Game 1: Competitive Market Baseline

In the basic market treatment, a key learning objective is to show how prices and quantity converge. A few factors to consider in execution are as follows:

  • Repetition: Markets are excellent teachers, but without profit-loss feedback, the students cannot learn from their actions and discover price. Having multiple periods with a break between each period for students to reflect is helpful.
  • Group Size: For large lectures (>50), one can increase group size to condenses the market and therefore makes convergence more stable. If you have a relatively small lecture, you can consider adding our programmed robots to the groups to fill up the empty spots.
  • Valuation Schedule: Backward induct from the demand increase manipulation. This manipulation should show a noticeable difference in total transactions. That means think carefully about the baseline valuation schedule, or follow our lead.
Parameter Recommendation: Consider students participating in a 16 person market across 2-3 trading periods of 120 seconds each and 10 seconds between each period. Holding the default parameters on the supply curve constant change the baseline parameters to 70 (min) and 120 (max). This will yield an equilibrium price of $.92 and 15 units. You will see that this allows for a noticeable difference in total transactions when there is a demand increase.

Across periods, the transaction prices tighten more quickly around the equilibrium price. This is a good opportunity to ask your students, Why? Why did the transaction prices tighten across periods? What were you thinking? Did you change your strategy? All good questions! Ask students to record how many units they were personally able to buy or sell at the end of each trading period. Having this information on hand will facilitate the conversations about the units sold after a demand increase.

Game 2: Competitive Market - Demand Increase

With the demand increase, there are now more people wanting to buy oranges while the supply is roughly equal (Orange producers can’t respond that quickly - nature has its limits). This can be thought of as an extension of the demand curve and consequently more people willing to pay higher prices for an orange. You can create that kind of effect by simply increasing the value range for demand while keeping the supply side constant.

Building on the recommendation, if group size is 16 (and each buyer/seller has three units to buy/sell) you can recruit all the additional supply (24 compared to 15 in the baseline) by setting the minimum value of the demand curve to the maximum cost on the supply curve. With the default supply parameters this means changing the demand curve to 120 (min) and 170 (max).

Using the selected parameters, there should be a noticeable difference in how many were able to buy/sell their third unit in the demand-surge in the Demand-Surge games. This opens up conversations about how additional units were supplied to the market because buyers started to bid more for each unit. Of course, it is also useful to focus on the transaction prices and how behavior adjusts to converge to a new equilibrium price when there is a shift in demand.
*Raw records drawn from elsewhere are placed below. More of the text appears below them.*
Li₂CaSiS₄ [I-42m, tetragonal]; r2SCAN meta-GGA; energy of formation: -1.52 eV per atom
K₃HPo [Pm-3m, cubic]; r²SCAN+rVV10; energy of formation: -0.81 eV per atom
Fe₂Sn(PO₄)₃ [R-3c, rhombohedral]; r²SCAN+U; energy of formation: -2.13 eV per atom
Fe(N2H5)2(SO4)2 [P-1]; r²SCAN+U+rVV10; energy of formation: -0.92 eV per atom
Sc₅ZnIn₃ [P6₃/mcm, hexagonal]; r2SCAN meta-GGA; energy of formation: -0.49 eV per atom
Fr₅I₄Cl [Immm, orthorhombic]; r²SCAN+rVV10; energy of formation: -1.78 eV per atom
Na₂MnCl₄ [Cmmm, orthorhombic]; r²SCAN+U+rVV10; energy of formation: -1.90 eV per atom
Ba₃Cu₂Sn₄ [C2/m, monoclinic]; r2SCAN meta-GGA; energy of formation: -0.57 eV per atom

Simulation summary

r2SCAN meta-GGA gives W on In's site next to a vacancy of Zn in InGaZnO4 in P2/m (Ga and Zn ordered in rows, charge +1, on the In site with 6 O at 2.17 to 2.23 Å) a Bader partial charge q on one zinc atom lying 4.3 Å from the defect center of 1.33 e, a Bader partial charge q on one gallium atom lying 4.4 Å from the defect center of 1.94 e and a Bader partial charge q on one zinc atom lying 4.4 Å from the defect center of 1.35 e.
r2SCAN on r2SCAN+rVV10 geometries gives a surface Zn atom (bonded to 3 O, and to Cl of the adsorbate; level with the adsorbate-free surface's top heavy atom; one of 4 alike) beside the adsorbed product of the step HfCl4 → HfCl3* + Cl* on clean wurtzite ZnO(10-10) (coverage 0.75 × 10¹⁴ cm⁻²) (remark: the product may have lower forms) a net Bader charge of the zinc atom in the ground state of 1.24 e, a Q_Bader of Zn (final state, incl. core-hole charge) of 1.83 e and a highest minus lowest initial-state Zn 2p3/2 core-level shift (CLS) among like atoms of 0.65 eV.
r2SCAN meta-GGA gives an extra Zn atom in organosilicate glass (SiCOH) with CH2 as a quarter of its bridges (charge 0, mean over cells) (remark: the glass is a bond-switching model) a QTAIM charge of Zn at the transition state of migration of 0.66 e, a N↑ − N↓ at the saddle point of migration of 0 μ_B, a d_NN(Zn) at the migration transition state of 1.52 Å and a strain energy of the glass at the transition state of migration of 4.15 eV.
r2SCAN+rVV10 gives one Zn atom on free-standing pristine graphene (where it lands) an atoms-in-molecules (AIM) charge on Zn of 0.02 e, a Hirshfeld spin moment of Zn of 0.00 μ_B, a total magnetic moment of 0 μ_B and a distance of closest approach between Zn and C atoms of 3.54 Å.
r2SCAN+rVV10 gives one Zn atom on free-standing monolayer 1H-MoS2 with a vacancy of one Mo and all its six S neighbours (where it lands) an atoms-in-molecules (AIM) charge on Zn of -0.08 e, a Hirshfeld spin moment of Zn of 0.00 μ_B, a total magnetic moment of 0 μ_B and a distance of closest approach between Zn and Mo atoms of 2.99 Å.
r2SCAN meta-GGA gives Zn interstitial in a-Al2O3 (charge +2 e, most stable site in each amorphous cell, cell-averaged) (remark: a learned potential made the glass) an atoms-in-molecules (AIM) charge on Zn of 1.33 e and a total magnetic moment of 0 μ_B.
r2SCAN+rVV10 gives one Zn atom on free-standing monolayer h-BN with a 21.8° tilt boundary of pentagons and heptagons, with N-N bonds (where it lands from above) an atoms-in-molecules (AIM) charge on Zn of 0.04 e, a Hirshfeld spin moment of Zn of 0.00 μ_B, a total magnetic moment of 0 μ_B, a distance of closest approach between Zn and N atoms of 3.34 Å and a distance of closest approach between Zn and B atoms of 3.38 Å.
First-principles data

cubic AgBC₄N₄ (P-43m, #215) / HSE06 / a-axis length 5.781 Å / calculated density 1.915 g cm⁻³ / nearest-neighbor distance averaged over all atoms 1.306 Å / mean nearest-neighbour distance of N 1.151 Å [measured: a = 5.732 Å (single crystal, single-crystal X-ray diffraction), density 1.964 g/cm³ (cubic, X-ray density)]
tetragonal ZrTi₅C₆ (P4/mmm, #123) / r2SCAN / a-axis length 3.121 Å / c 13.17 Å
monoclinic Sr₂PtLi (Cm, #8) / r2SCAN / a-axis length 7.634 Å / unit-cell parameter b 4.394 Å / c 8.240 Å / calculated density 4.774 g cm⁻³ / nearest-neighbor distance averaged over all atoms 2.880 Å / mean Sr–neighbor distance (6 nearest neighbors) 3.224 Å
tetragonal Zr₃GeO₈ (I-42m, #121), substitutional Na on the Zr site (Na_Zr) (8-fold site), 1 in 6 / r2SCAN / a-axis length 5.122 Å / c 10.23 Å / mean dopant-site bond length (CN = 8) 2.374 Å / relative variation of the volume per atom 1.628 %
hexagonal Pt₃In (P6₃/mmc, #194) / r2SCAN / a-axis length 5.703 Å / c 4.617 Å
orthorhombic Co₅Ni₃ (Cmmm, #65), substitutional Rh on the Co site (Rh_Co) (site 1 of 3), 1 in 20 / r2SCAN / a-axis length 6.973 Å / unit-cell parameter b 7.129 Å / c 3.470 Å / mean dopant-site bond length (CN = 12) 2.527 Å / relative variation of the volume per atom 1.265 %
rhombohedral Al₆C₃N₂ (R-3m, #166), substitutional Cr on the Al site (Cr_Al) (next to 3 C), 1 in 18 / r2SCAN / a-axis length 3.255 Å / c 39.92 Å / mean dopant-site bond length (CN = 3) 1.903 Å / relative variation of the volume per atom -0.710 %
tetragonal ordered Zr₀.₆₂₅Ti₀.₃₇₅N (P4/mmm, #123) / r2SCAN / a-axis length 3.171 Å / c 17.83 Å
cubic Ti₆Ga₂O (Fm-3m, #225) / r2SCAN / a-axis length 8.091 Å / calculated density 5.550 g cm⁻³ / nearest-neighbor distance averaged over all atoms 2.271 Å / min. internuclear distance 2.102 Å
monoclinic Mg₃RhAg (C2/c, #15) / r2SCAN / a-axis length 4.579 Å / unit-cell parameter b 16.39 Å / c 4.584 Å
triclinic RbSO₄F (P-1, #2), substitutional P on the S site (P_S), 16.7% P / r2SCAN / a-axis length 5.528 Å / unit-cell parameter b 5.569 Å / c 7.540 Å / mean dopant-site bond length (CN = 3) 1.507 Å / relative variation of the volume per atom 0.684 %
SrWO4 (C2/c), Si substituting for W, 1 in 4 / r2SCAN / a-axis length 7.609 Å / unit-cell parameter b 11.98 Å / c 5.379 Å / mean dopant-site bond length (CN = 4) 1.630 Å / relative variation of the volume per atom -1.292 %
trigonal Ta₃Nb₄C₃N₄ (P3m1, #156), substitutional O on the N site (O_N) (site 2 of 4), 25% O / r2SCAN / a-axis length 2.986 Å / c 20.20 Å / mean dopant-site bond length (CN = 6) 2.302 Å / relative variation of the volume per atom 0.307 %
tetragonal Hf₅CuZn₄ (P4/mmm, #123) / r2SCAN / a-axis length 3.266 Å / c 16.37 Å
Au2Al (Pnma) / r2SCAN / a-axis length 6.821 Å / unit-cell parameter b 3.249 Å / c 8.928 Å / calculated density 14.13 g cm⁻³ / nearest-neighbor distance averaged over all atoms 2.647 Å / min. internuclear distance 2.635 Å
Pb2CdSnTe4 (P2/m), As substituting for Te (next to 1 Cd, 3 Pb and 2 Sn), 12.5% As / r2SCAN (remark: doubtful: the cells may differ in a second way, such as a distortion that only some of them made, so their differences needn't come from the stated change) / a-axis length 7.813 Å / unit-cell parameter b 4.397 Å / c 7.900 Å / relative variation of the volume per atom -2.300 %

Computed values

## PKU-5 (Al4B6O15)
r2SCAN results
G-modulus: 80 GPa
Young's modulus of elasticity: 195 GPa

## TaWB (Cmcm)
r2SCAN results
G-modulus: 194 GPa
Young's modulus of elasticity: 481 GPa

## rhombohedral ordered MgTe₀.₂₅Se₀.₇₅ (R3m)
r2SCAN results
G-modulus: 17 GPa
Young's modulus of elasticity: 44 GPa

## NiAs-type IrSn (P6₃/mmc)
r2SCAN results
G-modulus: 63 GPa
Young's modulus of elasticity: 168 GPa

Thus, through altering one parameter, we can create a simple and yet immersive environment for our students to live through a narrative and learn and appreciate to think like an economist. All of human history is told in stories and our brains are wired for narrative. The stories we tell ourselves and each other, as well as those told to us, create a framework for how we understand the way the world works. MobLab uses interactive economics games to create immersive environments for you to easily pair with a contemporary story. This will make your economic lessons stick way beyond the classroom.